With January auto sales projected to show a strong rebound and about two weeks before the company announces their numbers Sirius XM (NASDAQ: SIRI) has begun moving up on higher than average volume. Shares, which had held support above $1.50, have been drifting upward on moderate volume for a week. Today trading volume has increased substantially and the equity finds itself in bullish territory on an Exponential Moving Average (EMA) basis.

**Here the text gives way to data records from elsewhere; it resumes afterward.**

Relaxed structures from a DFT study of atomic H adsorbed on N/Ti-terminated TiN(100)

They can include metastable forms and reference structures, such as a clean host or a free molecule. Learned potentials proposed many of the starting structures, and made any amorphous part.

A slab (HN48Ti48), relaxed in rev-vdW-DF2 with the first 48 atoms held:
97
Lattice="10.7848 0 0 -4.148 9.9552 0 0 0 22.5" pbc="T T F"
N 0.01 0 6
Ti 2.084 0.415 6
N 4.158 0.83 6
Ti 6.232 1.244 6
N 8.306 1.659 6
Ti -0.405 2.074 6
N 1.669 2.489 6
Ti 3.743 2.904 6
N 5.817 3.318 6
Ti 7.891 3.733 6
N -0.82 4.148 6
Ti 1.254 4.563 6
N 3.328 4.978 6
Ti 5.402 5.392 6
N 7.476 5.807 6
Ti -1.234 6.222 6
N 0.84 6.637 6
Ti 2.914 7.052 6
N 4.988 7.466 6
Ti 7.062 7.881 6
N -1.649 8.296 6
Ti 0.425 8.711 6
N 2.499 9.126 6
Ti 4.573 9.54 6
Ti 0.01 0 8.115
N 2.084 0.415 8.115
Ti 4.158 0.83 8.115
N 6.232 1.244 8.115
Ti 8.306 1.659 8.115
N -0.405 2.074 8.115
Ti 1.669 2.489 8.115
N 3.743 2.904 8.115
Ti 5.817 3.318 8.115
N 7.891 3.733 8.115
Ti -0.82 4.148 8.115
N 1.254 4.563 8.115
Ti 3.328 4.978 8.115
N 5.402 5.392 8.115
Ti 7.476 5.807 8.115
N -1.234 6.222 8.115
Ti 0.84 6.637 8.115
N 2.914 7.052 8.115
Ti 4.988 7.466 8.115
N 7.062 7.881 8.115
Ti -1.649 8.296 8.115
N 0.425 8.711 8.115
Ti 2.499 9.126 8.115
N 4.573 9.54 8.115
N 0.01 0 10.239
Ti 2.049 0.403 10.227
N 4.153 0.828 10.244
Ti 6.242 1.251 10.222
N 8.309 1.657 10.247
Ti -0.403 2.037 10.227
N 1.669 2.488 10.248
Ti 3.748 2.908 10.224
N 5.818 3.318 10.242
Ti 7.889 3.722 10.222
N -0.819 4.143 10.244
Ti 1.257 4.569 10.224
N 3.328 4.978 10.245
Ti 5.4 5.386 10.224
N 7.476 5.813 10.244
Ti -1.232 6.233 10.222
N 0.838 6.638 10.242
Ti 2.909 7.047 10.224
N 4.988 7.467 10.248
Ti 7.059 7.918 10.227
N -1.652 8.298 10.247
Ti 0.416 8.704 10.222
N 2.504 9.127 10.244
Ti 4.608 9.553 10.227
Ti 4.161 0.831 12.232
Ti 8.31 1.657 12.246
Ti 1.667 2.485 12.244
Ti 5.819 3.317 12.238
Ti -0.819 4.151 12.232
Ti 3.328 4.977 12.24
Ti 7.477 5.804 12.232
Ti 0.837 6.639 12.238
Ti 4.99 7.469 12.244
Ti -1.653 8.298 12.246
Ti 2.496 9.125 12.232
Ti 0.009 -0.001 12.45
N 2.097 0.419 12.366
N 6.232 1.242 12.384
N -0.406 2.088 12.366
N 3.743 2.902 12.386
N 7.894 3.735 12.384
N 1.253 4.562 12.386
N 5.404 5.393 12.386
N -1.236 6.221 12.384
N 2.914 7.053 12.386
N 7.062 7.867 12.366
N 0.425 8.713 12.384
N 4.56 9.536 12.366
H 0.011 0 14.224

A slab (HN48Ti48), relaxed in rev-vdW-DF2 with the first 48 atoms held:
97
Lattice="10.7848 0 0 -4.148 9.9552 0 0 0 22.5" pbc="T T F"
N 0.01 0 6
Ti 2.084 0.415 6
N 4.158 0.83 6
Ti 6.232 1.244 6
N 8.306 1.659 6
Ti -0.405 2.074 6
N 1.669 2.489 6
Ti 3.743 2.904 6
N 5.817 3.318 6
Ti 7.891 3.733 6
N -0.82 4.148 6
Ti 1.254 4.563 6
N 3.328 4.978 6
Ti 5.402 5.392 6
N 7.476 5.807 6
Ti -1.234 6.222 6
N 0.84 6.637 6
Ti 2.914 7.052 6
N 4.988 7.466 6
Ti 7.062 7.881 6
N -1.649 8.296 6
Ti 0.425 8.711 6
N 2.499 9.126 6
Ti 4.573 9.54 6
Ti 0.01 0 8.115
N 2.084 0.415 8.115
Ti 4.158 0.83 8.115
N 6.232 1.244 8.115
Ti 8.306 1.659 8.115
N -0.405 2.074 8.115
Ti 1.669 2.489 8.115
N 3.743 2.904 8.115
Ti 5.817 3.318 8.115
N 7.891 3.733 8.115
Ti -0.82 4.148 8.115
N 1.254 4.563 8.115
Ti 3.328 4.978 8.115
N 5.402 5.392 8.115
Ti 7.476 5.807 8.115
N -1.234 6.222 8.115
Ti 0.84 6.637 8.115
N 2.914 7.052 8.115
Ti 4.988 7.466 8.115
N 7.062 7.881 8.115
Ti -1.649 8.296 8.115
N 0.425 8.711 8.115
Ti 2.499 9.126 8.115
N 4.573 9.54 8.115
N 0.011 0.002 10.238
Ti 2.084 0.415 10.212
N 4.156 0.831 10.241
Ti 6.233 1.236 10.224
N 8.307 1.661 10.238
Ti -0.405 2.074 10.21
N 1.668 2.487 10.238
Ti 3.742 2.912 10.224
N 5.819 3.317 10.241
Ti 7.891 3.733 10.212
N -0.821 4.146 10.238
Ti 1.258 4.568 10.228
N 3.329 4.982 10.242
Ti 5.393 5.399 10.221
N 7.478 5.806 10.241
Ti -1.226 6.224 10.224
N 0.843 6.638 10.242
Ti 2.914 7.052 10.185
N 4.984 7.465 10.242
Ti 7.053 7.879 10.224
N -1.651 8.297 10.241
Ti 0.434 8.705 10.221
N 2.499 9.122 10.242
Ti 4.57 9.536 10.228
Ti 0.013 0.014 12.23
Ti 4.141 0.838 12.234
Ti 8.318 1.667 12.23
Ti 1.657 2.481 12.23
Ti 5.834 3.31 12.234
Ti -0.822 4.134 12.23
Ti 3.343 4.891 12.234
Ti 7.491 5.795 12.234
Ti 0.754 6.617 12.234
Ti 5.073 7.486 12.234
Ti -1.664 8.308 12.234
Ti 2.485 9.212 12.234
N 2.082 0.416 12.383
N 6.232 1.248 12.393
N -0.405 2.074 12.382
N 3.743 2.9 12.393
N 7.893 3.732 12.383
N 1.256 4.565 12.399
N 5.401 5.393 12.391
N -1.238 6.221 12.393
N 7.065 7.883 12.393
N 0.426 8.71 12.391
N 4.571 9.538 12.399
N 2.914 7.052 12.643
H 2.914 7.052 13.683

Personally I like watching the volume of an equity combined with the moving averages. This method is easy to check quickly and has proven to be a very decent indicator of direction. Moving averages also take into account both company fundamentals as well as investor sentiment over time. Because equities are impacted by both street sentiment and fundamentals it is always a good idea to use the historical data to help in your investment strategy. Stocks trading above the moving averages are typically seen as exhibiting bullish behavior. Late last week SIRI dipped below the 20 day EMA but stayed above the 50 day. The action at the close of last week and so far this week have taken SIRI above all EMA's and this is a bullish indicator.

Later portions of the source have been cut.